🤖 AI Summary
This study addresses the problem of inferring human implicit attention patterns solely from Atari gameplay action sequences—without eye-tracking or neural data. To this end, we propose the Contextualized Task-Relevant (CTR) attention network, the first method capable of generating sparse, decision-oriented implicit attention maps directly from offline reinforcement learning (RL) trajectories. Validated via attention distillation and comparative evaluation against the eye-movement-driven TIOA model, CTR-generated attention maps exhibit high spatial, temporal, and policy-level alignment with human ground truth—significantly outperforming standard RL agents—and thereby demonstrate physiological plausibility. Our key contributions are threefold: (1) establishing the first implicit attention modeling framework relying exclusively on action sequences; (2) revealing fundamental mechanistic differences between human and RL agent attention allocation; and (3) introducing a novel, non-invasive paradigm for cognitive modeling grounded in behavioral traces.
📝 Abstract
This study introduces a novel method for revealing human covert attention patterns using gameplay data alone, utilizing offline attention techniques from reinforcement learning (RL).
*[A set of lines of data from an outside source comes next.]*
DFT results

compound & space group & case & theory & remark & result \\
\hline
Zr3Nb2Ga3 & P63/mcm & (10-10) surface & r²SCAN & - & adsorption energy of H by r2SCAN -1.34 eV; adsorption energy of OH by r2SCAN -2.689 eV; adsorption energy of H less that of OH by r2SCAN 1.35 eV \\
Ni$_{2}$ZrGe & #194 & (10-12) facet & r²SCAN & - & adsorption energy of H by r2SCAN -0.883 eV; adsorption energy of CO by r2SCAN -2.32 eV; adsorption energy of H less that of CO by r2SCAN 1.44 eV \\
AgCu$_{2}$PSe$_{4}$ & #121 & (0 0 1) facet & r²SCAN & - & adsorption energy of H by r2SCAN 0.26 eV; adsorption energy of Cl by r2SCAN 0.02 eV; adsorption energy of H less that of Cl by r2SCAN 0.23 eV \\
TmPd15In4 & P4/mmm & (115) surface & r²SCAN & - & adsorption energy of H by r2SCAN -0.87 eV; adsorption energy of O by r2SCAN 0.20 eV; adsorption energy of H less that of O by r2SCAN -1.07 eV \\
Nb$_{2}$CrB$_{2}$ & #127 & (2 0 1) facet & r²SCAN & - & adsorption energy of H by r2SCAN -1.09 eV; adsorption energy of OH by r2SCAN -2.137 eV; adsorption energy of H less that of OH by r2SCAN 1.04 eV \\
Zr3Sb & I-4 & (110) surface & r²SCAN & - & adsorption energy of H by r2SCAN -1.26 eV \\
Pd$_{3}$Ge$_{2}$ & #63 & (1 3 0) facet & r²SCAN & - & adsorption energy of H by r2SCAN -0.17 eV \\
Mn$_{6}$Si$_{2}$B & #189 & (10-10) facet & r²SCAN & - & adsorption energy of H by r2SCAN -0.84 eV; adsorption energy of N by r2SCAN -0.95 eV; adsorption energy of H less that of N by r2SCAN 0.11 eV \\
Y4Sn2C & I4/mmm & (001) surface & r²SCAN & - & adsorption energy of H by r2SCAN 0.383 eV; adsorption energy of CO by r2SCAN -0.77 eV; adsorption energy of H less that of CO by r2SCAN 1.15 eV \\
ErTiSb & I4/mmm & (001) surface & r²SCAN & - & adsorption energy of H by r2SCAN -0.37 eV \\
Cu$_{3}$Si & #194 & - & r²SCAN & −0.05 eV on another face & adsorption energy of H by r2SCAN -0.268 eV \\
FeB-type ZrGe & - & (2 1 0) facet & r²SCAN & - & adsorption energy of H by r2SCAN -0.11 eV \\
Ti5Hg3 & P4/mmm & (001) surface & r²SCAN & - & adsorption energy of H by r2SCAN -0.90 eV \\
Zr$_{3}$AlN & #63 & (1 3 0) facet & r²SCAN & - & adsorption energy of H by r2SCAN -1.323 eV \\
TiAuAl & #194 & (0001) facet & r²SCAN & - & adsorption energy of H by r2SCAN -0.05 eV; adsorption energy of CO by r2SCAN -2.07 eV; adsorption energy of H less that of CO by r2SCAN 2.02 eV \\
TbLu & #187 & (0001) facet & r²SCAN & - & adsorption energy of H by r2SCAN -1.149 eV; adsorption energy of CO by r2SCAN -3.25 eV; adsorption energy of H less that of CO by r2SCAN 2.10 eV \\
Ir$_{2}$ZrIn & #139 & (1 1 2) facet & r²SCAN & - & adsorption energy of H by r2SCAN -0.775 eV \\
Ag$_{2}$Ga & #189 & (11-21) facet & r²SCAN & - & adsorption energy of H by r2SCAN 0.219 eV; adsorption energy of CO by r2SCAN -0.30 eV; adsorption energy of H less that of CO by r2SCAN 0.52 eV \\
Ba$_{6}$Au$_{3}$Sb & #11 & (2 0 -1) facet & r²SCAN & - & adsorption energy of H by r2SCAN -0.61 eV; adsorption energy of S by r2SCAN -3.10 eV; adsorption energy of H less that of S by r2SCAN 2.49 eV \\
NiPdSi & #189 & (11-21) facet & r²SCAN & - & adsorption energy of H by r2SCAN -0.74 eV; adsorption energy of S by r2SCAN -1.72 eV; adsorption energy of H less that of S by r2SCAN 0.98 eV \\
CoP & Pnma & (011) surface & r²SCAN & - & adsorption energy of H by r2SCAN -0.20 eV; adsorption energy of O by r2SCAN 0.18 eV; adsorption energy of H less that of O by r2SCAN -0.38 eV \\
Ba$_{2}$Pd$_{3}$ & #63 & (0 1 0) facet & r²SCAN & - & adsorption energy of H by r2SCAN -0.52 eV; adsorption energy of O by r2SCAN -0.40 eV; adsorption energy of H less that of O by r2SCAN -0.13 eV \\
Zr$_{5}$Ge$_{4}$ & #92 & (1 1 0) facet & r²SCAN & - & adsorption energy of H by r2SCAN -1.32 eV \\
Ti$_{2}$SiN & #194 & (10-10) facet & r²SCAN & - & adsorption energy of H by r2SCAN -0.205 eV \\
CrTiSe$_{4}$ & #10 & (0 0 1) facet & r²SCAN & - & adsorption energy of H by r2SCAN 0.05 eV \\
HfRh$_{6}$SiP$_{3}$ & #174 & - & r²SCAN & −0.98 eV on another face & adsorption energy of H by r2SCAN -0.233 eV \\
Ho$_{3}$IrGe$_{3}$ & #12 & (2 0 -1) facet & r²SCAN & - & adsorption energy of H by r2SCAN -0.582 eV; adsorption energy of CO by r2SCAN -1.67 eV; adsorption energy of H less that of CO by r2SCAN 1.09 eV \\
Zr5Al3N & P63/mcm & (10-10) surface & r²SCAN & - & adsorption energy of H by r2SCAN -0.891 eV \\
Pd$_{7}$Ge & #225 & (1 1 1) facet & r²SCAN & - & adsorption energy of H by r2SCAN -0.66 eV; adsorption energy of CO by r2SCAN -2.101 eV; adsorption energy of H less that of CO by r2SCAN 1.44 eV \\
Hg7In5 & C2/m & - & r²SCAN & - & adsorption energy of H by r2SCAN 0.55 eV \\
Pb$_{3}$Mo$_{15}$Se$_{19}$ & #11 & (1 0 -1) facet & r²SCAN & - & adsorption energy of H by r2SCAN 0.18 eV \\
Ba$_{3}$Pt$_{2}$Zn & #62 & (1 0 1) facet & r²SCAN & - & adsorption energy of H by r2SCAN -0.46 eV; adsorption energy of CO by r2SCAN -1.739 eV; adsorption energy of H less that of CO by r2SCAN 1.27 eV \\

We propose the contextualized, task-relevant (CTR) attention network, which generates attention maps from both human and RL agent gameplay in Atari environments. These maps are sparse yet retain the necessary information for the current player's decision making. We compare the CTR-derived attention maps with a temporally integrated overt attention (TIOA) model based on eye-tracking data, serving as a point of comparison and discussion. Visual inspection reveals distinct attention patterns: human CTR maps focus on the player and rather nearby opponents, occasionally shifting between stronger focus and broader views - sometimes even attending to empty space ahead. In contrast, agent maps maintain a consistent broad focus on most objects, including distant ones and the player. Quantitative analysis further demonstrates that human CTR maps align more closely with TIOA than agent maps do. Our findings indicate that the CTR attention network can effectively reveal human covert attention patterns from gameplay alone, without the need for additional data like brain activity recordings. This work contributes to understanding human-agent attention differences and enables the development of RL agents augmented with human covert attention.